*Work instruction*.
Your job with the data below is to output exactly the lines from the one holding "HSE06 hybrid DFT predicts" down to the one holding "DFT (PBEsol) predicts that La3YBi4", both included, and no others.

- - -

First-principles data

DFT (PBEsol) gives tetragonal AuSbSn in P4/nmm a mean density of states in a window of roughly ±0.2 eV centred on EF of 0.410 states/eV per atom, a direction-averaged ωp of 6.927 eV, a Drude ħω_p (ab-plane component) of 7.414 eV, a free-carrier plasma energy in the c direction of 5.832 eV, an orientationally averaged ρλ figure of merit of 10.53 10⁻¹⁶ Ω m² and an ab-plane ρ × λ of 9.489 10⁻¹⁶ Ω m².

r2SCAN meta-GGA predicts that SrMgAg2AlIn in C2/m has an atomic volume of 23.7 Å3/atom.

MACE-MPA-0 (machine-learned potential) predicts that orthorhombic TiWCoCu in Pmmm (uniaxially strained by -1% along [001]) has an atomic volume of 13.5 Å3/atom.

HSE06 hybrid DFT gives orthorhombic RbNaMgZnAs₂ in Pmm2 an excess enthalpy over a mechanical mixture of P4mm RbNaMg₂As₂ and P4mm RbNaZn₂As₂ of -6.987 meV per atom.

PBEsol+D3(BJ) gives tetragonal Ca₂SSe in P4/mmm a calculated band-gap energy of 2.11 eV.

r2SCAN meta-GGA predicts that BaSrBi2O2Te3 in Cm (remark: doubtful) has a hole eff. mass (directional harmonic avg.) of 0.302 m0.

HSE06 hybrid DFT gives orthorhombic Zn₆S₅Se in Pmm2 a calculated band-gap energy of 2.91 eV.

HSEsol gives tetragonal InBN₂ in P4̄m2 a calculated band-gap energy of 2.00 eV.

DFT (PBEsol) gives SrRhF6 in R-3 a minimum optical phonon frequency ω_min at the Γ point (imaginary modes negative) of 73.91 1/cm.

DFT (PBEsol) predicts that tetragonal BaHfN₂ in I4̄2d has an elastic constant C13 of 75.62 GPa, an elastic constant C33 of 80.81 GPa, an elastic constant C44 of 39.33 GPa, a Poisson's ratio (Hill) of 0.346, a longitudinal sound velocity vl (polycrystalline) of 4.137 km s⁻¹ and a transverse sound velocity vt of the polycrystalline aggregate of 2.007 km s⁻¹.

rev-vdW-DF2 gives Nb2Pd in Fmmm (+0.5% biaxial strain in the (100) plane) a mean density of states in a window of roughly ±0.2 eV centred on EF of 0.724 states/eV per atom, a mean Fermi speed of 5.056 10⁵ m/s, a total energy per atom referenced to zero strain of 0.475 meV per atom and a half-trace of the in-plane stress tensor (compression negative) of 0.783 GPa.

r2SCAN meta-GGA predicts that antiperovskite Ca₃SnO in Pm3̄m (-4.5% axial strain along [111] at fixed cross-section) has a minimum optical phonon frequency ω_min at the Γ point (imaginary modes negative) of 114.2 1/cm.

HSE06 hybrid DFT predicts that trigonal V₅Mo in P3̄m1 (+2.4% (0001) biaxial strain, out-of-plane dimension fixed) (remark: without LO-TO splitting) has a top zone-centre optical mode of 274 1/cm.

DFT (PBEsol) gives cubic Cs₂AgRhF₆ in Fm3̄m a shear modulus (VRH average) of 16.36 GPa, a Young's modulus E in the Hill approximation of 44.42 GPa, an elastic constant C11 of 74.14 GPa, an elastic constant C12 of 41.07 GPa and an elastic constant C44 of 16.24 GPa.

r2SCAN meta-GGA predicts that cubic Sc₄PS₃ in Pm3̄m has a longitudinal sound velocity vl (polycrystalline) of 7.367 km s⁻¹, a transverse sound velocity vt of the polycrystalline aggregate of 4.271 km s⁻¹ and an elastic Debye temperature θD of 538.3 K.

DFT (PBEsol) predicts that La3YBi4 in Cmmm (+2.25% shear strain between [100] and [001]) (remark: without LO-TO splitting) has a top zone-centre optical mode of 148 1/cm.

- - -

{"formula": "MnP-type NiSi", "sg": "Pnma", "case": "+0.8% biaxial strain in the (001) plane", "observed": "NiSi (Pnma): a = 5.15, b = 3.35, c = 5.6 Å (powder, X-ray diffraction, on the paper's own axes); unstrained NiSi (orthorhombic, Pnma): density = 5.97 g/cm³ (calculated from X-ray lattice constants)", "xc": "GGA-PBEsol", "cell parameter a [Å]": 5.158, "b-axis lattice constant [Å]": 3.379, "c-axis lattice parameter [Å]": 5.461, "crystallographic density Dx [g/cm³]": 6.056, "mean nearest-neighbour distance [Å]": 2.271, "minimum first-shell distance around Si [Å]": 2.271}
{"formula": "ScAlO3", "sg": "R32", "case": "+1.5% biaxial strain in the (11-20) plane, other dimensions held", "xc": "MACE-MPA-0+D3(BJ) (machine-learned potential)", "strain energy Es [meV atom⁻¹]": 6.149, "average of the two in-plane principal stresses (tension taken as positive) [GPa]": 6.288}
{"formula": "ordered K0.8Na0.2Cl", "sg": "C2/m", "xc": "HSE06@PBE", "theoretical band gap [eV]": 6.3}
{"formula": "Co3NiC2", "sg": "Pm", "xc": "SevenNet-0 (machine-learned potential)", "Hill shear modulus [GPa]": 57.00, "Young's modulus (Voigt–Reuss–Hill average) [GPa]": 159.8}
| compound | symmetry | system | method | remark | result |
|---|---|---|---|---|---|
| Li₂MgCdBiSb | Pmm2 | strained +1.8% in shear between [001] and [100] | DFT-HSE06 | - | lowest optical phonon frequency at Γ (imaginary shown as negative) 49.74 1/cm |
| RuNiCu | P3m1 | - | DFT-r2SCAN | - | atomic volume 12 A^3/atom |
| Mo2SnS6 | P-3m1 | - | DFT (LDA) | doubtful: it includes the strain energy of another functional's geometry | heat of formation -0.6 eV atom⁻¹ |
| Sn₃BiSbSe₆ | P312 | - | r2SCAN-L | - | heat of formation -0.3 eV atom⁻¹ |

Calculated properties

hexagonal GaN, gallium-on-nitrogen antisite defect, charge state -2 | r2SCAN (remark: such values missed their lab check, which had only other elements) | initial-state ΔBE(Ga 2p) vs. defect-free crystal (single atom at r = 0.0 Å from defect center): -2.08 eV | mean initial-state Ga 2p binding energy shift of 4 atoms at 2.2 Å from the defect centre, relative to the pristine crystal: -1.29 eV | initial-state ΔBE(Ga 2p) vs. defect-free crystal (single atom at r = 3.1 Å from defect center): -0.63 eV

- - -

*The completed task*.
HSE06 hybrid DFT predicts that trigonal V₅Mo in P3̄m1 (+2.4% (0001) biaxial strain, out-of-plane dimension fixed) (remark: without LO-TO splitting) has a top zone-centre optical mode of 274 1/cm.

DFT (PBEsol) gives cubic Cs₂AgRhF₆ in Fm3̄m a shear modulus (VRH average) of 16.36 GPa, a Young's modulus E in the Hill approximation of 44.42 GPa, an elastic constant C11 of 74.14 GPa, an elastic constant C12 of 41.07 GPa and an elastic constant C44 of 16.24 GPa.

r2SCAN meta-GGA predicts that cubic Sc₄PS₃ in Pm3̄m has a longitudinal sound velocity vl (polycrystalline) of 7.367 km s⁻¹, a transverse sound velocity vt of the polycrystalline aggregate of 4.271 km s⁻¹ and an elastic Debye temperature θD of 538.3 K.

DFT (PBEsol) predicts that La3YBi4 in Cmmm (+2.25% shear strain between [100] and [001]) (remark: without LO-TO splitting) has a top zone-centre optical mode of 148 1/cm.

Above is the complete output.